• **EXTRACTED TEXT**
>>

NFU Scotland has reacted cautiously to the announcement from Tesco
that it plans to increase the price paid to its liquid milk suppliers
by 0.5 pence per litre (ppl).
For many, this will be seen as scant recognition of the increased
costs faced by all milk producers. At the start of March, an
independent report, entitled The Real Price of Milk, highlighted
the rising production costs facing dairy farmers and asserted
that at the moment they need to be paid a price of at least 29.64ppl
in order to be able to reinvest in their businesses and secure
a viable future.
Today’s announcement from Tesco takes the price it pays
its dedicated suppliers up to 28ppl.
Willie Lamont, NFU Scotland Milk Committee Chairman, said:
“For over a decade dairy producers have been experiencing
prices which are simply unsustainable, being exceeded by costs
of production. They have been unable to reinvest in their businesses
or to make a profit. As a result, many hundred dairy farmers
have left the industry.
“Today’s announcement from Tesco is a small step
in the right direction and will go some way towards alleviating
the increased costs, such as feed, fertiliser and fuel prices
rises, being faced by Scotland’s dairy farmers.

<<

• **ACTIVITY LIST**
#1 Use the text on milk prices to answer these:
(a) What is the title of the independent report?
(b) Which post does Willie Lamont hold?
(c) According to Willie Lamont, how many dairy farmers have left the industry?
#2 List every amount in pence per litre that appears in the text on milk prices, in order of appearance.

• **AVAILABLE DATA**
>>

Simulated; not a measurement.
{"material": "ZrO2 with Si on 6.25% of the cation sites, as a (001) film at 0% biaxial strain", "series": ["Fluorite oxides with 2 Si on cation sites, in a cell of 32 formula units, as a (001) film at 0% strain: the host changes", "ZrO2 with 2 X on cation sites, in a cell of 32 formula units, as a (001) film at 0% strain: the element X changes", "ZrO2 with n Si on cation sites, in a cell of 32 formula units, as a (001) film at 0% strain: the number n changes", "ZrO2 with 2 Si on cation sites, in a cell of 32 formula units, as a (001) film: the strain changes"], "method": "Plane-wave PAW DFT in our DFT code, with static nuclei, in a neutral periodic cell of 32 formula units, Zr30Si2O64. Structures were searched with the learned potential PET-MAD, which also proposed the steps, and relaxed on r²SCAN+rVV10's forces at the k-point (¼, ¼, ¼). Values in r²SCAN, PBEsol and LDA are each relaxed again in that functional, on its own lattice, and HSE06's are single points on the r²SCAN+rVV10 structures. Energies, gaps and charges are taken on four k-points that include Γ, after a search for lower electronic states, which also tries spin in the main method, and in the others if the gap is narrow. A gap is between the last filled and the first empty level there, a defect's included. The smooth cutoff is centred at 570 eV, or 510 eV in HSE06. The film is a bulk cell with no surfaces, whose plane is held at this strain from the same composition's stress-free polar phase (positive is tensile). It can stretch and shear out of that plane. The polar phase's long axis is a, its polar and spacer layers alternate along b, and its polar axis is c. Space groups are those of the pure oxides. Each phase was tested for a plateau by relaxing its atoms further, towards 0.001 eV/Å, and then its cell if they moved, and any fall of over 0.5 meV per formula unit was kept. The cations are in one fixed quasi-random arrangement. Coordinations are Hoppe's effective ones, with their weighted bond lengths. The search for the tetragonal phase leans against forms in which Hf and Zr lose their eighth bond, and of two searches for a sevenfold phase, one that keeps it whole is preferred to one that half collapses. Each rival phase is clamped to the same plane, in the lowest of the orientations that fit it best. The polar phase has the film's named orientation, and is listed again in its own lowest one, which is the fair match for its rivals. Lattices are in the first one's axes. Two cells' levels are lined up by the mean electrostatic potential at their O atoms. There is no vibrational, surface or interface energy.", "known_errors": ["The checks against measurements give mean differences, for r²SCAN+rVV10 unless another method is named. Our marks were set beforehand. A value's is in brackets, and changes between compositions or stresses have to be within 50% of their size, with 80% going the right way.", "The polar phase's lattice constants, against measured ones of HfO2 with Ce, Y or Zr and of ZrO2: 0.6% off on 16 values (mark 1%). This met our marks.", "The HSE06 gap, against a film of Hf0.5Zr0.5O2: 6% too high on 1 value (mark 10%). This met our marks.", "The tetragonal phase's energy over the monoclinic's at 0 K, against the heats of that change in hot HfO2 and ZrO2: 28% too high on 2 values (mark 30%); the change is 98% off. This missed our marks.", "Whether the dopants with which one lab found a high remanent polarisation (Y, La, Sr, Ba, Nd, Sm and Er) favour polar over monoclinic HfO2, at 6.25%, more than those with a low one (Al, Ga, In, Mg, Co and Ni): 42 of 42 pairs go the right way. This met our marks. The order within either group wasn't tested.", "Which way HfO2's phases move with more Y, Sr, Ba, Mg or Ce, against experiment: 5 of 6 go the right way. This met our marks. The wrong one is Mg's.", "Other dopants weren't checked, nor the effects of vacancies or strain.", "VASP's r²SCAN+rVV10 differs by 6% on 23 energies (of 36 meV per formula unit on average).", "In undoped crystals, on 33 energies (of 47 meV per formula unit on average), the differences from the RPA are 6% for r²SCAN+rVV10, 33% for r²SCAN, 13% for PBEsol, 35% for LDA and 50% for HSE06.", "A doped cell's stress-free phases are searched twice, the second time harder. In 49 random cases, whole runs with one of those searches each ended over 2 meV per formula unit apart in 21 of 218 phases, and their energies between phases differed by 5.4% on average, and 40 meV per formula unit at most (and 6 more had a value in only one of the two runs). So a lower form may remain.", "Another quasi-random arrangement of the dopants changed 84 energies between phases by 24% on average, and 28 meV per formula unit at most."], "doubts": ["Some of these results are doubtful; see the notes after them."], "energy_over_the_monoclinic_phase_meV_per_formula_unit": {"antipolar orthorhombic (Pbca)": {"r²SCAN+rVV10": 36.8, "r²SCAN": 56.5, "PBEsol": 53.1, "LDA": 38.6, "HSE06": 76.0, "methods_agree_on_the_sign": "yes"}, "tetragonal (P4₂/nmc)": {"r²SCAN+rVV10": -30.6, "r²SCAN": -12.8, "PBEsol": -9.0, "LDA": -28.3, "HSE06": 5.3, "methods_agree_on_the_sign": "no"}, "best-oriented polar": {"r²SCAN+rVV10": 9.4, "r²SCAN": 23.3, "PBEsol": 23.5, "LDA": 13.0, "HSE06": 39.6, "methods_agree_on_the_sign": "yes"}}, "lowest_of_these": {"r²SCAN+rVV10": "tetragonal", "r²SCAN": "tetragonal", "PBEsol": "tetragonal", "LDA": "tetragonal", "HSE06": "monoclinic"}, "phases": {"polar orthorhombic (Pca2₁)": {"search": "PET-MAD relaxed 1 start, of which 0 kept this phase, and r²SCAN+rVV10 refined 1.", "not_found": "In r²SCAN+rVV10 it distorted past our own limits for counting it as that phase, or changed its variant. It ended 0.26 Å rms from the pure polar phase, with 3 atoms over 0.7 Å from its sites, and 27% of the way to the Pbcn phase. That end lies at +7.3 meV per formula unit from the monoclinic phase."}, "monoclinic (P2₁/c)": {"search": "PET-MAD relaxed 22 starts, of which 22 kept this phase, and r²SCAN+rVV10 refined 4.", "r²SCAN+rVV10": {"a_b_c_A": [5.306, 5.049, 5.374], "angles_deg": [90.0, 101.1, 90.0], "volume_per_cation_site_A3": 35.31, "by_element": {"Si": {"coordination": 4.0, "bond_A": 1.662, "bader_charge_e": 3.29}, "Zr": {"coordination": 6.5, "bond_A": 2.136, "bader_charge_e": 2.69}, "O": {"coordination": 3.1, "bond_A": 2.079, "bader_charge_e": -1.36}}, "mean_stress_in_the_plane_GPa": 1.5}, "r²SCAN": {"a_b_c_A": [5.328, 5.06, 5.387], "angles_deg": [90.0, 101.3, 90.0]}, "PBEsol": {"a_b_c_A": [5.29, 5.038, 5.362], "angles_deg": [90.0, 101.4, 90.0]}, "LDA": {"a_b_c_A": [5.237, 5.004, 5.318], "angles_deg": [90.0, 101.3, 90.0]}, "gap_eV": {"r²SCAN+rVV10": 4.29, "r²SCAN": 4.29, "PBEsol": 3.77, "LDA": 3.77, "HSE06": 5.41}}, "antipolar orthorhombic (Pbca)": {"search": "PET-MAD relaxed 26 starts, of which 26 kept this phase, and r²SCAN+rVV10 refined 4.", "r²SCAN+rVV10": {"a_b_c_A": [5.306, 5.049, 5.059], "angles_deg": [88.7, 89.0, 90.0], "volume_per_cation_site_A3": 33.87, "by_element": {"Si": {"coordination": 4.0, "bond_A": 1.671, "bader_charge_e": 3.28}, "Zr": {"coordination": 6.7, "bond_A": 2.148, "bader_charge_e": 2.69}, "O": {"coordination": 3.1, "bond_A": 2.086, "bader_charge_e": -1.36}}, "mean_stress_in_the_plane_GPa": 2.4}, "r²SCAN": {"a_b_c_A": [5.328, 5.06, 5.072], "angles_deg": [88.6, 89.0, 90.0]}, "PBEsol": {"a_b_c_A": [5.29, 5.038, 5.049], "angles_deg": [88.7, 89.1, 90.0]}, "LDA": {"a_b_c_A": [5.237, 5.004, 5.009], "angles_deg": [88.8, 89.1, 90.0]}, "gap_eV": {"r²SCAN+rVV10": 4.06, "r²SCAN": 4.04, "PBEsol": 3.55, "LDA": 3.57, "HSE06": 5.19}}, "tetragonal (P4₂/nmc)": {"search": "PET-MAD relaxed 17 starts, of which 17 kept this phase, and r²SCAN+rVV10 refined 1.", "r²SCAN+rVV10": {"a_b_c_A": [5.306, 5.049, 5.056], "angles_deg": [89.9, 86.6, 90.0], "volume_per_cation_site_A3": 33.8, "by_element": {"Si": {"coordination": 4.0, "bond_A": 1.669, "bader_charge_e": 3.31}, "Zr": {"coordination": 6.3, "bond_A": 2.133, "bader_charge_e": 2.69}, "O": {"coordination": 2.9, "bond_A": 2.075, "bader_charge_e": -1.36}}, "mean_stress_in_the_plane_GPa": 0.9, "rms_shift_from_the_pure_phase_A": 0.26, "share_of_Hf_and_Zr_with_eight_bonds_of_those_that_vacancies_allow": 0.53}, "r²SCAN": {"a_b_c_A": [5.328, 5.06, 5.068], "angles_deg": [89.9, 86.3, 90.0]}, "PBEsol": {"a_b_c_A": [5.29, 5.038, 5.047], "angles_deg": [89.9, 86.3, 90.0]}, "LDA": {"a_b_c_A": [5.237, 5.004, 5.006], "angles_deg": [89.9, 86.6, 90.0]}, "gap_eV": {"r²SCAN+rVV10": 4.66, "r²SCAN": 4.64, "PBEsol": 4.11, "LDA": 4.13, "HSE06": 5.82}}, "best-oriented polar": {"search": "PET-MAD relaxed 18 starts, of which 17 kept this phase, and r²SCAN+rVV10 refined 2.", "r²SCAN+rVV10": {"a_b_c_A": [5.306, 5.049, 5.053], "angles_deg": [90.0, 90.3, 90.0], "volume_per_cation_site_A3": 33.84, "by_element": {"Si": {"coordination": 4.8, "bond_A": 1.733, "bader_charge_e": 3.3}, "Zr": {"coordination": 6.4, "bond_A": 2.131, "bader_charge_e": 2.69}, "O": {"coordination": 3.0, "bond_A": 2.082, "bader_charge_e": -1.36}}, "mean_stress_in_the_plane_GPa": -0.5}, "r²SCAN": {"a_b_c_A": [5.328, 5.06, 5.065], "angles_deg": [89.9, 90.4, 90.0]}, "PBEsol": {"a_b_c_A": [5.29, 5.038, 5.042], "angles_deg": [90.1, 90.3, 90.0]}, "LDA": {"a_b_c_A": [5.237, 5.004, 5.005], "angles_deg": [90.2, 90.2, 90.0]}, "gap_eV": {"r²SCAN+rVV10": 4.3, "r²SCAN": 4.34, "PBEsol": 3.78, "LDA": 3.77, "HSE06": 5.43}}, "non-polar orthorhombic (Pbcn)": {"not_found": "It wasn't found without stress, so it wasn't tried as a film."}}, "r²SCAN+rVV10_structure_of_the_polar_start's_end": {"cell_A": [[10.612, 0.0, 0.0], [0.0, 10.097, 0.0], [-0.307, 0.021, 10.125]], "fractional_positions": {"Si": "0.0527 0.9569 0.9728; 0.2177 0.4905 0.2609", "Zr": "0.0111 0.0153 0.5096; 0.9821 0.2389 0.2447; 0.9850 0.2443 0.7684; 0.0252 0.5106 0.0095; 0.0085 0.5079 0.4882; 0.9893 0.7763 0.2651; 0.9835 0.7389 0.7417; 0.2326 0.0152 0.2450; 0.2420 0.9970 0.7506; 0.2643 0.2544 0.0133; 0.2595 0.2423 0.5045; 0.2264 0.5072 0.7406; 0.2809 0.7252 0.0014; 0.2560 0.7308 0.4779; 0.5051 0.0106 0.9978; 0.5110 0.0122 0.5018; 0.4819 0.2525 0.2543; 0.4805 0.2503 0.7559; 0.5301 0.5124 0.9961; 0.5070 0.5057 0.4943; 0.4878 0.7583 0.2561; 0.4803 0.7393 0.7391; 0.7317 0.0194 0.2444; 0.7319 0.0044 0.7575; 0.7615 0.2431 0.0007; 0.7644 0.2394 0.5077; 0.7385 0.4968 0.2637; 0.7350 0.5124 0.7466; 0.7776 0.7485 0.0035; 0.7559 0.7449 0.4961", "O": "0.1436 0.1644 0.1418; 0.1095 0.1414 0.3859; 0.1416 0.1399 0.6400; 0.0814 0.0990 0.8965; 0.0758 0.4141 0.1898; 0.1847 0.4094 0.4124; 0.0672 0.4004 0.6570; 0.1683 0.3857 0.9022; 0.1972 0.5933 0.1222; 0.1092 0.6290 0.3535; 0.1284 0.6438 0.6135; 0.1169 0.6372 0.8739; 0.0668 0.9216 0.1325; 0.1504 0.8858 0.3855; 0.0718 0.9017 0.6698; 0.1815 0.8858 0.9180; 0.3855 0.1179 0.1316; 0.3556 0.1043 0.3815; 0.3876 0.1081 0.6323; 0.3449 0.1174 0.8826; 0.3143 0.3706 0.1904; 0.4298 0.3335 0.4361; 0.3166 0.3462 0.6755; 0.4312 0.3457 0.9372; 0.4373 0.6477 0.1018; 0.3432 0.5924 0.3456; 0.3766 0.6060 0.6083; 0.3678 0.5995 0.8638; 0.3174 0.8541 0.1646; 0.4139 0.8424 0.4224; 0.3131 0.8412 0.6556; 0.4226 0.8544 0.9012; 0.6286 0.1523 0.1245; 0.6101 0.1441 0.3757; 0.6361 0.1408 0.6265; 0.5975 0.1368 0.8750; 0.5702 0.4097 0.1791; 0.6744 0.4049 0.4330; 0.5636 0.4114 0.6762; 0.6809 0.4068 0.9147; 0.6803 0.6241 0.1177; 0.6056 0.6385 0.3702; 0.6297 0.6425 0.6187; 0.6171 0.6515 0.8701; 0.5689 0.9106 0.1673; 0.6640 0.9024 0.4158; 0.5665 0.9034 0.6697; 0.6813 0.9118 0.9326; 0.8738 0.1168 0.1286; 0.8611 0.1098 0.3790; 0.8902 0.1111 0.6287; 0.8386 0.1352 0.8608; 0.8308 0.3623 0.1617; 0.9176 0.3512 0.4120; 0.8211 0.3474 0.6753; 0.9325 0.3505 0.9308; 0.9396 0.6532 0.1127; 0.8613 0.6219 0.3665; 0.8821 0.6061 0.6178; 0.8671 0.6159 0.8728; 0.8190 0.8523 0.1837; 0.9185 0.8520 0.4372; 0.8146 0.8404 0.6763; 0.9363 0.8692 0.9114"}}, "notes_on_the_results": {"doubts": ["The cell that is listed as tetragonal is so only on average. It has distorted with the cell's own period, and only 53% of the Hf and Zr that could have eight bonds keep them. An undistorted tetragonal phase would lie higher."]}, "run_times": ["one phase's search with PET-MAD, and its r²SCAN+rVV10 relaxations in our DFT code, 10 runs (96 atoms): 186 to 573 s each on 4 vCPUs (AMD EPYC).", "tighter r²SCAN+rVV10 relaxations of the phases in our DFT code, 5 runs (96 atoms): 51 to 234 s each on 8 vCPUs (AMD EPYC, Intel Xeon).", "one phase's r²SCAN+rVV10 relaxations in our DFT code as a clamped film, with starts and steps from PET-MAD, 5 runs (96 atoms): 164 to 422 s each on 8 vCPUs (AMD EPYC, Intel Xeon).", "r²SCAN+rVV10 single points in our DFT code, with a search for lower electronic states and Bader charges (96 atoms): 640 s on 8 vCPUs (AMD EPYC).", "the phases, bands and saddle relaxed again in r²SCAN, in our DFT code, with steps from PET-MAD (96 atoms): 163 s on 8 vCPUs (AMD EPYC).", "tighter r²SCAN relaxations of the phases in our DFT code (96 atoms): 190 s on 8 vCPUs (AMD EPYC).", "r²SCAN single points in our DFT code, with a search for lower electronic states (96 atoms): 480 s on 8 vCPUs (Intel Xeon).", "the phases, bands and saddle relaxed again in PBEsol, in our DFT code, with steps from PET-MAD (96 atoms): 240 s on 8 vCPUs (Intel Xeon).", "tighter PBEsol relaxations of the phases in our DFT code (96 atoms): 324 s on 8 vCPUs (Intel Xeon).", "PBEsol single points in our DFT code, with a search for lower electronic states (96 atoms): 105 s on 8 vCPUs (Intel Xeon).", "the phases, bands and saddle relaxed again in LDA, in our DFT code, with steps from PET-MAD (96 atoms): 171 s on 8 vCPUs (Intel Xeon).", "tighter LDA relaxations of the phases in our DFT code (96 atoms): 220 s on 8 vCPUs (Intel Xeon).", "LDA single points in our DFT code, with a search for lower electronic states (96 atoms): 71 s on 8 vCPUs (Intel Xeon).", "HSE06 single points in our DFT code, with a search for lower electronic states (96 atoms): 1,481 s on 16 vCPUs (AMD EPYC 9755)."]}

<<

• **REPLIES**
#1
(a) The Real Price of Milk
(b) NFU Scotland Milk Committee Chairman
(c) Many hundred

#2
0.5 pence per litre
29.64ppl
28ppl